The Eurofighter 2000 has a canard configuration, meaning that the 'tail' is mounted forward of the main wings. This is inherently unstable, for the following reason:
In a normal fighter, the all-moving tail is used to pitch the aircraft up and down. Deflecting the tail down gives it a negative angle of attack, and thus a downward force, which turns the whole aircraft nose-up. As this happens, the initial deflection of the tail is offset by the overall motion of the aircraft, and so the pitching force is reduced, as the aircraft moves to a higher, stable angle of attack. If the tail is at the front, it is turned upwards to create a nose-up pitch, and the resulting motion increases the force on the canard, so then in order to stabilize the higher AoA, the canards must be deflected entirely the other way, or the whole aircraft will pitch up into a stall.
The advantages of the canard are that it is never in the wake of the wing, and so retains its effectiveness at high angles of attack. A canard configured airplane can have less afterbody (tail-end) drag than an equivalent aft-tailed version. The canard can be smaller than a tail would need to be, as demonstrated in the 2000's tiny 25.9 sq. ft. canard area.
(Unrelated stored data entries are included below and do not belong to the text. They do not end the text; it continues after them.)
DFT results

monoclinic La2RhGe2 [C2/m] by r2SCAN → volume 23.8 Å³/atom
hexagonal Sc2(TeO3)3 (scandium(III) tellurite) [P63/m] by r2SCAN → nearest neighbours (Te–O) 1.85 Å, nearest neighbours (Sc–O) 2.03 Å
UH4C8O6 [P-1] by r2SCAN+rVV10 → field gradient Vzz (U) 101 ×10²¹ V/m², field gradient's asymmetry (U) 0.11
SrCu3Zr4O12 [Im-3] by HSE06 → calculated least direct gap 3.80 eV
tetragonal Sr4BiSbO [I4mm] by r2SCAN with spin–orbit coupling → r2SCAN gap with the coupling 0.96 eV
hexagonal HfPo [P63/mmc] by r2SCAN → plasma frequency 2.96 eV, rms Fermi velocity 5.61 ×10⁵ m/s, resistivity times mean free path 32.9 ×10⁻¹⁶ Ω m², lowest plasma frequency 2.85 eV, highest plasma frequency 3.17 eV, resistivity times mean free path along best axis 32.0 ×10⁻¹⁶ Ω m²
monoclinic Be3(PO4)2·2H2O [C2/c] by r2SCAN → electron effective mass 0.56 m_e
tetragonal V2NiPd [P4/mmm] by r2SCAN → volume 13.0 Å³/atom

Computed values

1. LaSc3S6 (P21/m): hybrid DFT (HSE06) computed least direct gap 1.42 eV
2. Pt2SeS (P-4m2): r2SCANh computed least direct gap 1.29 eV, density 10.40 g/cm³
3. tetragonal BCuHg<sub>2</sub>S<sub>4</sub> (#121): r2SCANh computed least direct gap 1.42 eV, computed band gap with spin-orbit coupling 1.15 eV, density 6.45 g/cm³, energy above competing phases 75 meV/atom
4. beta-HfMo<sub>2</sub>O<sub>8</sub>: hybrid DFT (HSE06) computed least direct gap 4.45 eV
5. Rb2CrO3 (C2/c): hybrid DFT (HSE06) computed least direct gap 3.47 eV
6. monoclinic O<sub>4</sub>RuSr (#13): hybrid DFT (HSE06) computed least direct gap 2.07 eV, computed band gap with spin-orbit coupling 2.06 eV
7. Sr2BiRhO6 (C2/m): hybrid DFT (HSE06) computed least direct gap 1.16 eV
8. orthorhombic SbScTe (#62): HSEsol computed least direct gap 0.78 eV, computed band gap with spin-orbit coupling 0.15 eV, density 6.67 g/cm³, energy above competing phases 41 meV/atom
9. cubic Au<sub>3</sub>Sb<sub>4</sub>Y<sub>3</sub> (#220): hybrid DFT (HSE06) computed least direct gap 1.12 eV, density 9.26 g/cm³, energy above competing phases -59 meV/atom [expt.: density = 9.35 g/cm³ (directly measured density)]
10. AgInSeS (I212121): hybrid DFT (HSE06) computed least direct gap 1.23 eV
11. monoclinic CuGaSSe (#9): hybrid DFT (HSE06) computed least direct gap 1.74 eV, density 4.95 g/cm³, energy above competing phases 6 meV/atom [expt.: CuGaSSe (I-42d): band gap = 2.08 eV (experimental value quoted from Samanta)]
12. rhombohedral C<sub>3</sub>N<sub>6</sub>Sc<sub>2</sub> (#167): hybrid DFT (HSE06) computed least direct gap 4.69 eV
* Cd$_{2}$Pd$_{5}$Cu in I4/mmm, keeping the AgPd$_{5}$Cd$_{2}$ lattice: r2SCAN meta-GGA nearest-neighbor distance averaged over all atoms 2.803 angstrom, average distance from the Cu site to its 12 nearest neighbors 2.851 angstrom
* AlB2-type MoB$_{2}$, under uniaxial strain of +1% in the [1$\bar{1}$00] direction, other dimensions fixed: r2SCAN meta-GGA nearest-neighbor distance averaged over all atoms 1.968 angstrom, shortest B–X distance (X in the first shell) 1.747 angstrom, maximum first-shell B–neighbour separation r$_{max}$ 1.757 angstrom
* AuCuV$_{10}$ in C2/m, sheared by +3% between the [010] and [100] axes: r2SCAN meta-GGA nearest-neighbor distance averaged over all atoms 2.484 angstrom, shortest Au–X distance (X in the first shell) 2.616 angstrom, maximum first-shell Au–neighbour separation r$_{max}$ 3.032 angstrom
* WIrO$_{4}$ in I4$_{1}$md, under uniaxial strain of +1.6% in the [100] direction, other dimensions fixed: r2SCAN meta-GGA nearest-neighbor distance averaged over all atoms 1.972 angstrom, shortest Ir–X distance (X in the first shell) 2.020 angstrom, maximum first-shell Ir–neighbour separation r$_{max}$ 2.094 angstrom
* Cd3PtGa3Ge2 in P-62m, on the lattice of Mg3PtGa3Ge2: r2SCAN meta-GGA nearest-neighbor distance averaged over all atoms 2.636 angstrom, average distance from the Cd site to its 11 nearest neighbors 2.983 angstrom
* Sr$_{6}$CTeCl$_{6}$ in P4/mmm, keeping the Ca$_{6}$CTeCl$_{6}$ lattice: r2SCAN meta-GGA nearest-neighbor distance averaged over all atoms 2.749 angstrom, mean radius of the first coordination shell around the strontium site 2.825 angstrom
* RhMn$_{2}$Se$_{4}$ in C2/m, 120° spiral magnetic order: DFT (PBEsol) nearest-neighbor distance averaged over all atoms 2.457 angstrom
* Nb$_{3}$HfN$_{2}$ in P4mm, keeping the HfW$_{3}$N$_{2}$ lattice: r2SCAN meta-GGA nearest-neighbor distance averaged over all atoms 2.181 angstrom, mean radius of the first coordination shell around the niobium site 2.201 angstrom
* SnMo3SSe7 in Pm, on the lattice of VMo3SSe7: r2SCAN+D3(BJ) nearest-neighbor distance averaged over all atoms 2.500 angstrom, average distance from the Sn site to its 6 nearest neighbors 2.643 angstrom
* Mg$_{3}$P$_{2}$O$_{8}$ in Cmce, keeping the Mg$_{3}$V$_{2}$O$_{8}$ lattice: r2SCAN meta-GGA nearest-neighbor distance averaged over all atoms 1.681 angstrom, average distance from the P site to its 4 nearest neighbors 1.567 angstrom
* Mg4VO5 in I4/m, spins up-up-down: DFT (PBEsol) nearest-neighbor distance averaged over all atoms 2.093 angstrom
* MnP-type VS, under uniaxial strain of +1.6% in the [100] direction, other dimensions fixed: r2SCAN meta-GGA nearest-neighbor distance averaged over all atoms 2.336 angstrom, shortest V–X distance (X in the first shell) 2.336 angstrom, maximum first-shell V–neighbour separation r$_{max}$ 2.541 angstrom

Only now, with the advent of digital flight control systems (DFCS) can the canard be used as a means of control. Even so, a spokesman for the company which pioneered unstable, computer controlled fighters is reported to have said: "In the view of General Dynamics, the optimum location of a canard is on somebody else's airplane."
In spite of this obvious difference, detractors have described the Eurofighter 2000 as 'F-16 Plus'. In the same weight class as General Dynamics' (now Lockheed Fort Worth) successful fighter, the Eurofighter has a much larger wing, at 165 ft., and with two 90 kN (kilo Newton) engines, compared to F-16's single 122 kN, the Eurofighter has more power for maneuvering.
The Eurofighter will have a variable shape mission adaptive wing (MAW), using slats and flaps.
The fighter will have a 'glass cockpit' of modern design, with three MFDs. Most versions will have a helmet mounted targeting system, and direct voice input (DVI) for non-critical functions."